Go through the lines below and transcribe each one exactly.

-------- INPUT DATA

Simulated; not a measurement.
{"formula": "MgTiCoIr", "space_group": "F-43m", "property": "magnetic ground state among collinear orders", "method": {"name": "r²SCAN", "program": "dft", "known_error": "On metals of V to Ni other than oxides and halides in our tests, it told rightly whether a magnet has a net moment or is an antiferromagnet in 82 of 96, made strong magnets' net moments 14% too large on average, and gave moments to 13 of 22 that have no magnetic order. Its competing phases and elements may have used any of our builds. Put on one zero, their energies agreed within 0.13 meV per atom in nine of ten, but about one magnetic run in fifty ended in another state."}, "notes": ["The moments are spins alone, and a site's is that within a sphere whose radius is about 0.4 of its atom's shortest bond.", "The values with spin–orbit coupling rest on a further run, with no atom moved and the spins started along c. All the others leave it out.", "r²SCAN puts the magnetic metals Cr, Fe and Co too low in energy beside many of their compounds, so one that has been made can seem unstable, most of all where that element is among its competing phases.", "Plain r²SCAN's moments in the antiferromagnetic metals that we tested were about right where the measured ones are large, but 1 to 2 μB too high where those are about 2 μB or less. Plain r²SCAN also gives moments, small or large, to many metals that have no magnetic order."], "caution": "Some of these results are doubtful; see the notes after them.", "structure": {"cell": {"a": 6.07}, "sites": [["Mg", "4a", 0, 0, 0], ["Ti", "4b", 0.5, 0.5, 0.5], ["Co", "4c", 0.25, 0.25, 0.25], ["Ir", "4d", 0.75, 0.75, 0.75]], "relaxed_in": "r²SCAN", "starting_structure": "a calculated one from the Alexandria database"}, "values": {"magnetic_order": "antiferromagnetic", "kind_of_order_is_decided_in_this_method": true, "net_moment_μB_per_formula_unit": 0.0, "site_moments_μB": {"Co": [1.12, -1.12], "Ir": [0.08, -0.08]}, "with_spin_orbit": {"sizes_of_spin_moments_μB": {"Co": 1.15}}, "without_it_on_the_same_k_points": {"sizes_of_spin_moments_μB": {"Co": 1.14}}, "list_of_orders": [{"order": "the ground state's order (spins opposed in 2/3 of the Co–Co pairs at 4.29 Å)", "energy_meV_per_magnetic_atom": -12.7}, {"order": "spins opposed in 3/4 of the Co–Ti pairs at 2.63 Å and half of the Co–Co pairs at 4.29 Å (0.2 μB on Ti)", "energy_meV_per_magnetic_atom": -9.8}, {"order": "spins opposed in half of the Co–Co pairs at 4.29 Å", "energy_meV_per_magnetic_atom": -2.0}, {"order": "Co opposed to Ti (spins opposed in all of the Co–Ti pairs at 2.63 Å and none of the Co–Co pairs at 4.29 Å) (0.4 μB on Ti)", "energy_meV_per_magnetic_atom": 0}]}, "ground_state": {"method": "r²SCAN", "program": "dft", "energy_above_hull_meV_per_atom": 27}, "notes_on_the_results": {"notes": ["By their coarse meshes of k-points, the list's energies can be several meV off.", "Spins are opposed in 2/3 of the Co–Co pairs at 4.29 Å and in none at 6.07 Å. The spins form alternating (100) layers, 3.0 Å apart.", "This is the lowest state found from nine collinear starts. The list's distances and energies, per Co, are from rougher runs with fewer k-points, on the structure relaxed from parallel spins. With the two compared states relaxed and with the full k-points, this state lies 9.7 meV per Co below the state that parallel spins led to. Some spins of a parallel start turned over by themselves, so there is no relaxed parallel state to compare with. The list leaves out the state without moments, which lies at +50.", "In its magnetic order, a distortion strains the crystal by up to 0.2%, which is averaged out in the structure that is given."]}}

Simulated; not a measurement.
{"formula": "FePd", "space_group": "P4/mmm", "property": "vacancy", "of": {"defect": "Fe vacancy", "charge": 0}, "method": {"name": "r²SCAN supercell, relaxed in a fixed cell", "program": "dft", "known_error": "In 25 pure metals the vacancy's energy was 0.3 eV from the measured one on average and up to 1.1 eV off; no alloy or metallic compound was checked, and of magnetic compounds only two oxides, whose O vacancies were 0.3 and 0.9 eV too high."}, "notes": ["It is in a ferromagnetic supercell of 64 atoms that repeats every 10.7 Å.", "The remaining notes are on the crystal's structure and ground state.", "r²SCAN puts the magnetic metals Cr, Fe and Co too low in energy beside many of their compounds, so one that has been made can seem unstable, most of all where that element is among its competing phases.", "r²SCAN can give a metal moments that are too large, or that the real one lacks, and can choose the wrong order."], "caution": "Some of these results are doubtful; see the notes after them.", "values": {"formation_energy_with_its_atom_put_in_its_element_eV": 1.34, "the_same_with_no_atom_moved_eV": 1.44, "element_as": "ferromagnetic bcc Fe (space group Im-3m)", "change_of_net_moment_muB": -3.0}, "structure": {"cell": {"a": 2.706, "c": 3.738}, "sites": [["Fe", "1a", 0, 0, 0], ["Pd", "1d", 0.5, 0.5, 0.5]], "relaxed_in": "r²SCAN", "starting_structure": "a calculated one from the Materials Project"}, "ground_state": {"method": "r²SCAN", "program": "dft", "energy_above_hull_meV_per_atom": 3, "magnetic_order": "ferromagnetic"}, "notes_on_the_results": {"notes": ["Relaxing moves the nearest atoms: 8 Pd by 0.08 Å inwards on average; 4 Fe by 0.09 Å outwards on average.", "A learned potential (PET-OMat) gave DFT its first guess, and found no other low minimum by pushing the atoms around this vacancy.", "The crystal lies above a mixture that has elemental Fe, so Fe's chemical potential in it may be above the element's, which would raise the energy by as much."]}, "run_times": {"this_property": ["The learned potential PET-OMat, relaxations of a supercell with a vacancy (63 atoms, 1 defect position): 15 s on 16 vCPUs (AMD EPYC).", "r²SCAN relaxation in a fixed cell, 2 runs (16 k-points, spin-polarised): 8.8 min (63 atoms, 5 steps) and 10 min (64 atoms, 4 steps) on 16 vCPUs (Intel Xeon).", "r²SCAN single point, 2 runs (2 atoms, spin-polarised): 5 s (512 k-points) and 27 s (6,144 k-points) on 4 vCPUs (Intel Xeon).", "r²SCAN single point, 2 runs (63 atoms, spin-polarised): 5.7 min (16 k-points) and 25 min (192 k-points) on 16 vCPUs (Intel Xeon).", "Together these used 13 vCPU-hours.", "Its runs, timed or not, include those on the perfect crystal, but not any shared ones behind its element's energy."]}}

----------------

■ **EXPECTED ANSWER**
Simulated; not a measurement.
{"formula": "MgTiCoIr", "space_group": "F-43m", "property": "magnetic ground state among collinear orders", "method": {"name": "r²SCAN", "program": "dft", "known_error": "On metals of V to Ni other than oxides and halides in our tests, it told rightly whether a magnet has a net moment or is an antiferromagnet in 82 of 96, made strong magnets' net moments 14% too large on average, and gave moments to 13 of 22 that have no magnetic order. Its competing phases and elements may have used any of our builds. Put on one zero, their energies agreed within 0.13 meV per atom in nine of ten, but about one magnetic run in fifty ended in another state."}, "notes": ["The moments are spins alone, and a site's is that within a sphere whose radius is about 0.4 of its atom's shortest bond.", "The values with spin–orbit coupling rest on a further run, with no atom moved and the spins started along c. All the others leave it out.", "r²SCAN puts the magnetic metals Cr, Fe and Co too low in energy beside many of their compounds, so one that has been made can seem unstable, most of all where that element is among its competing phases.", "Plain r²SCAN's moments in the antiferromagnetic metals that we tested were about right where the measured ones are large, but 1 to 2 μB too high where those are about 2 μB or less. Plain r²SCAN also gives moments, small or large, to many metals that have no magnetic order."], "caution": "Some of these results are doubtful; see the notes after them.", "structure": {"cell": {"a": 6.07}, "sites": [["Mg", "4a", 0, 0, 0], ["Ti", "4b", 0.5, 0.5, 0.5], ["Co", "4c", 0.25, 0.25, 0.25], ["Ir", "4d", 0.75, 0.75, 0.75]], "relaxed_in": "r²SCAN", "starting_structure": "a calculated one from the Alexandria database"}, "values": {"magnetic_order": "antiferromagnetic", "kind_of_order_is_decided_in_this_method": true, "net_moment_μB_per_formula_unit": 0.0, "site_moments_μB": {"Co": [1.12, -1.12], "Ir": [0.08, -0.08]}, "with_spin_orbit": {"sizes_of_spin_moments_μB": {"Co": 1.15}}, "without_it_on_the_same_k_points": {"sizes_of_spin_moments_μB": {"Co": 1.14}}, "list_of_orders": [{"order": "the ground state's order (spins opposed in 2/3 of the Co–Co pairs at 4.29 Å)", "energy_meV_per_magnetic_atom": -12.7}, {"order": "spins opposed in 3/4 of the Co–Ti pairs at 2.63 Å and half of the Co–Co pairs at 4.29 Å (0.2 μB on Ti)", "energy_meV_per_magnetic_atom": -9.8}, {"order": "spins opposed in half of the Co–Co pairs at 4.29 Å", "energy_meV_per_magnetic_atom": -2.0}, {"order": "Co opposed to Ti (spins opposed in all of the Co–Ti pairs at 2.63 Å and none of the Co–Co pairs at 4.29 Å) (0.4 μB on Ti)", "energy_meV_per_magnetic_atom": 0}]}, "ground_state": {"method": "r²SCAN", "program": "dft", "energy_above_hull_meV_per_atom": 27}, "notes_on_the_results": {"notes": ["By their coarse meshes of k-points, the list's energies can be several meV off.", "Spins are opposed in 2/3 of the Co–Co pairs at 4.29 Å and in none at 6.07 Å. The spins form alternating (100) layers, 3.0 Å apart.", "This is the lowest state found from nine collinear starts. The list's distances and energies, per Co, are from rougher runs with fewer k-points, on the structure relaxed from parallel spins. With the two compared states relaxed and with the full k-points, this state lies 9.7 meV per Co below the state that parallel spins led to. Some spins of a parallel start turned over by themselves, so there is no relaxed parallel state to compare with. The list leaves out the state without moments, which lies at +50.", "In its magnetic order, a distortion strains the crystal by up to 0.2%, which is averaged out in the structure that is given."]}}

Simulated; not a measurement.
{"formula": "FePd", "space_group": "P4/mmm", "property": "vacancy", "of": {"defect": "Fe vacancy", "charge": 0}, "method": {"name": "r²SCAN supercell, relaxed in a fixed cell", "program": "dft", "known_error": "In 25 pure metals the vacancy's energy was 0.3 eV from the measured one on average and up to 1.1 eV off; no alloy or metallic compound was checked, and of magnetic compounds only two oxides, whose O vacancies were 0.3 and 0.9 eV too high."}, "notes": ["It is in a ferromagnetic supercell of 64 atoms that repeats every 10.7 Å.", "The remaining notes are on the crystal's structure and ground state.", "r²SCAN puts the magnetic metals Cr, Fe and Co too low in energy beside many of their compounds, so one that has been made can seem unstable, most of all where that element is among its competing phases.", "r²SCAN can give a metal moments that are too large, or that the real one lacks, and can choose the wrong order."], "caution": "Some of these results are doubtful; see the notes after them.", "values": {"formation_energy_with_its_atom_put_in_its_element_eV": 1.34, "the_same_with_no_atom_moved_eV": 1.44, "element_as": "ferromagnetic bcc Fe (space group Im-3m)", "change_of_net_moment_muB": -3.0}, "structure": {"cell": {"a": 2.706, "c": 3.738}, "sites": [["Fe", "1a", 0, 0, 0], ["Pd", "1d", 0.5, 0.5, 0.5]], "relaxed_in": "r²SCAN", "starting_structure": "a calculated one from the Materials Project"}, "ground_state": {"method": "r²SCAN", "program": "dft", "energy_above_hull_meV_per_atom": 3, "magnetic_order": "ferromagnetic"}, "notes_on_the_results": {"notes": ["Relaxing moves the nearest atoms: 8 Pd by 0.08 Å inwards on average; 4 Fe by 0.09 Å outwards on average.", "A learned potential (PET-OMat) gave DFT its first guess, and found no other low minimum by pushing the atoms around this vacancy.", "The crystal lies above a mixture that has elemental Fe, so Fe's chemical potential in it may be above the element's, which would raise the energy by as much."]}, "run_times": {"this_property": ["The learned potential PET-OMat, relaxations of a supercell with a vacancy (63 atoms, 1 defect position): 15 s on 16 vCPUs (AMD EPYC).", "r²SCAN relaxation in a fixed cell, 2 runs (16 k-points, spin-polarised): 8.8 min (63 atoms, 5 steps) and 10 min (64 atoms, 4 steps) on 16 vCPUs (Intel Xeon).", "r²SCAN single point, 2 runs (2 atoms, spin-polarised): 5 s (512 k-points) and 27 s (6,144 k-points) on 4 vCPUs (Intel Xeon).", "r²SCAN single point, 2 runs (63 atoms, spin-polarised): 5.7 min (16 k-points) and 25 min (192 k-points) on 16 vCPUs (Intel Xeon).", "Together these used 13 vCPU-hours.", "Its runs, timed or not, include those on the perfect crystal, but not any shared ones behind its element's energy."]}}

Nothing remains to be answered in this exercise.